→ **Goal of the exercise**
Please print every line of the material below exactly.

→ **Information supplied**
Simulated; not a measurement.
{"formula": "LaOTeS2", "space_group": "P4/nmm", "property": "band gap", "method": {"name": "HSE06, without phonons or spin–orbit coupling, but for the values that name the coupling", "program": "dft", "known_error": "In our tests HSE06 closed several narrow gaps, of up to 0.3 eV, and an optical one of 0.75 eV. A zero can also be false where the real crystal has a lower symmetry."}, "notes": ["The calculation keeps the crystal's symmetry, so it could miss a gap that needs orbitals or charges to order, or atoms to pair."], "structure": {"origin_choice": 2, "cell": {"a": 4.046, "c": 13.378}, "sites": [["La", "2c", 0.25, 0.25, 0.0941], ["O", "2a", 0.75, 0.25, 0], ["Te", "2c", 0.25, 0.25, 0.6247], ["S", "2c", 0.25, 0.25, 0.3841], ["S", "2c", 0.25, 0.25, 0.8029]], "relaxed_in": "r²SCAN", "starting_structure": "a calculated one from the Alexandria database"}, "values": {"band_gap_eV": 0.0, "band_gap_with_spin_orbit_eV": 0.0}, "ground_state": {"method": "r²SCAN", "program": "dft", "energy_above_hull_meV_per_atom": 30, "band_gap_eV": 0.0, "band_gap_with_spin_orbit_eV": 0.0, "magnetic_order": "none"}, "notes_on_the_results": {"notes": ["When HSE06 is made self-consistent with spin–orbit coupling, there is still no gap."]}, "run_times": {"this_property": ["HSE06 single point with band energies (10 atoms, 98 k-points, bands at 7 k-points): 20 s on 16 vCPUs (AMD EPYC).", "r²SCAN+SOC single point with band energies (10 atoms, 128 k-points, with a search for the band edges over many further k-points): 14 s on 16 vCPUs (AMD EPYC).", "HSE06+SOC single point with band energies (10 atoms, 98 k-points, bands at 3 k-points): 92 s on 32 vCPUs (AMD EPYC).", "Together these used 58 vCPU-minutes."]}}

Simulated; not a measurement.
{"formula": "Zn3As2", "space_group": "P4_2/nmc", "property": "the band gap in the modified Becke–Johnson potential, a semilocal stand-in for a hybrid", "method": {"name": "the mBJ potential, starting from the crystal as relaxed in r²SCAN", "program": "VASP 6.6.1", "run_in": "mBJ", "in_general": "Tran and Blaha's potential (2009) is made for gaps. It is self-consistent on the ground state's structure and magnetic order, without spin–orbit coupling. In our tests against measured gaps, it erred by 0.2 eV without bias for 29 common s–p semiconductors, where r²SCAN was 0.55 too low. mBJ averaged 0.7 too low for wide-gap insulators, 0.4 for empty d shells and 1.3 for copper(I). Open d shells can be far off. VASP gives the potential and its levels, and our own scripts find the band edges.", "caveats": ["The authors of mBJ fitted its two parameters to the measured band gaps of 23 solids, and this crystal may have been among them."]}, "structure": {"origin_choice": 2, "cell": {"a": 8.316, "c": 11.736}, "sites": [["Zn", "8g", 0.25, 0.0302, 0.136], ["Zn", "8g", 0.25, 0.5029, 0.3951], ["Zn", "8g", 0.25, 0.5285, 0.8607], ["As", "4c", 0.75, 0.25, 0.0022], ["As", "4d", 0.25, 0.25, 0.4962], ["As", "8f", 0.002, 0.998, 0.25]], "relaxed_in": "r²SCAN", "starting_structure": "a calculated one from the Materials Project"}, "values": {"band_gap_in_mBJ_in_eV": 0.74, "excess_of_the_least_direct_gap_over_the_band_gap_in_mBJ_in_eV": 0}, "notes_on_the_results": {"notes": ["Band gap in mBJ, by VASP, on the structure that r²SCAN gave: 0.74 eV, direct, at Γ.", "The potential's strength c, which follows from the cell's mean of |∇ρ|/ρ, is 1.23. Becke and Johnson's own potential has c = 1.", "Band gap in r²SCAN itself, by our DFT code in the ground state: 0.22 eV, direct, at Γ."]}, "run_times": {"this_calculation": ["VASP, mBJ ground state and band-edge search (40 atoms, 36 k-points): 37 min on 16 vCPUs (AMD EPYC)."]}}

→ **Expected output**
Simulated; not a measurement.
{"formula": "LaOTeS2", "space_group": "P4/nmm", "property": "band gap", "method": {"name": "HSE06, without phonons or spin–orbit coupling, but for the values that name the coupling", "program": "dft", "known_error": "In our tests HSE06 closed several narrow gaps, of up to 0.3 eV, and an optical one of 0.75 eV. A zero can also be false where the real crystal has a lower symmetry."}, "notes": ["The calculation keeps the crystal's symmetry, so it could miss a gap that needs orbitals or charges to order, or atoms to pair."], "structure": {"origin_choice": 2, "cell": {"a": 4.046, "c": 13.378}, "sites": [["La", "2c", 0.25, 0.25, 0.0941], ["O", "2a", 0.75, 0.25, 0], ["Te", "2c", 0.25, 0.25, 0.6247], ["S", "2c", 0.25, 0.25, 0.3841], ["S", "2c", 0.25, 0.25, 0.8029]], "relaxed_in": "r²SCAN", "starting_structure": "a calculated one from the Alexandria database"}, "values": {"band_gap_eV": 0.0, "band_gap_with_spin_orbit_eV": 0.0}, "ground_state": {"method": "r²SCAN", "program": "dft", "energy_above_hull_meV_per_atom": 30, "band_gap_eV": 0.0, "band_gap_with_spin_orbit_eV": 0.0, "magnetic_order": "none"}, "notes_on_the_results": {"notes": ["When HSE06 is made self-consistent with spin–orbit coupling, there is still no gap."]}, "run_times": {"this_property": ["HSE06 single point with band energies (10 atoms, 98 k-points, bands at 7 k-points): 20 s on 16 vCPUs (AMD EPYC).", "r²SCAN+SOC single point with band energies (10 atoms, 128 k-points, with a search for the band edges over many further k-points): 14 s on 16 vCPUs (AMD EPYC).", "HSE06+SOC single point with band energies (10 atoms, 98 k-points, bands at 3 k-points): 92 s on 32 vCPUs (AMD EPYC).", "Together these used 58 vCPU-minutes."]}}

Simulated; not a measurement.
{"formula": "Zn3As2", "space_group": "P4_2/nmc", "property": "the band gap in the modified Becke–Johnson potential, a semilocal stand-in for a hybrid", "method": {"name": "the mBJ potential, starting from the crystal as relaxed in r²SCAN", "program": "VASP 6.6.1", "run_in": "mBJ", "in_general": "Tran and Blaha's potential (2009) is made for gaps. It is self-consistent on the ground state's structure and magnetic order, without spin–orbit coupling. In our tests against measured gaps, it erred by 0.2 eV without bias for 29 common s–p semiconductors, where r²SCAN was 0.55 too low. mBJ averaged 0.7 too low for wide-gap insulators, 0.4 for empty d shells and 1.3 for copper(I). Open d shells can be far off. VASP gives the potential and its levels, and our own scripts find the band edges.", "caveats": ["The authors of mBJ fitted its two parameters to the measured band gaps of 23 solids, and this crystal may have been among them."]}, "structure": {"origin_choice": 2, "cell": {"a": 8.316, "c": 11.736}, "sites": [["Zn", "8g", 0.25, 0.0302, 0.136], ["Zn", "8g", 0.25, 0.5029, 0.3951], ["Zn", "8g", 0.25, 0.5285, 0.8607], ["As", "4c", 0.75, 0.25, 0.0022], ["As", "4d", 0.25, 0.25, 0.4962], ["As", "8f", 0.002, 0.998, 0.25]], "relaxed_in": "r²SCAN", "starting_structure": "a calculated one from the Materials Project"}, "values": {"band_gap_in_mBJ_in_eV": 0.74, "excess_of_the_least_direct_gap_over_the_band_gap_in_mBJ_in_eV": 0}, "notes_on_the_results": {"notes": ["Band gap in mBJ, by VASP, on the structure that r²SCAN gave: 0.74 eV, direct, at Γ.", "The potential's strength c, which follows from the cell's mean of |∇ρ|/ρ, is 1.23. Becke and Johnson's own potential has c = 1.", "Band gap in r²SCAN itself, by our DFT code in the ground state: 0.22 eV, direct, at Γ."]}, "run_times": {"this_calculation": ["VASP, mBJ ground state and band-edge search (40 atoms, 36 k-points): 37 min on 16 vCPUs (AMD EPYC)."]}}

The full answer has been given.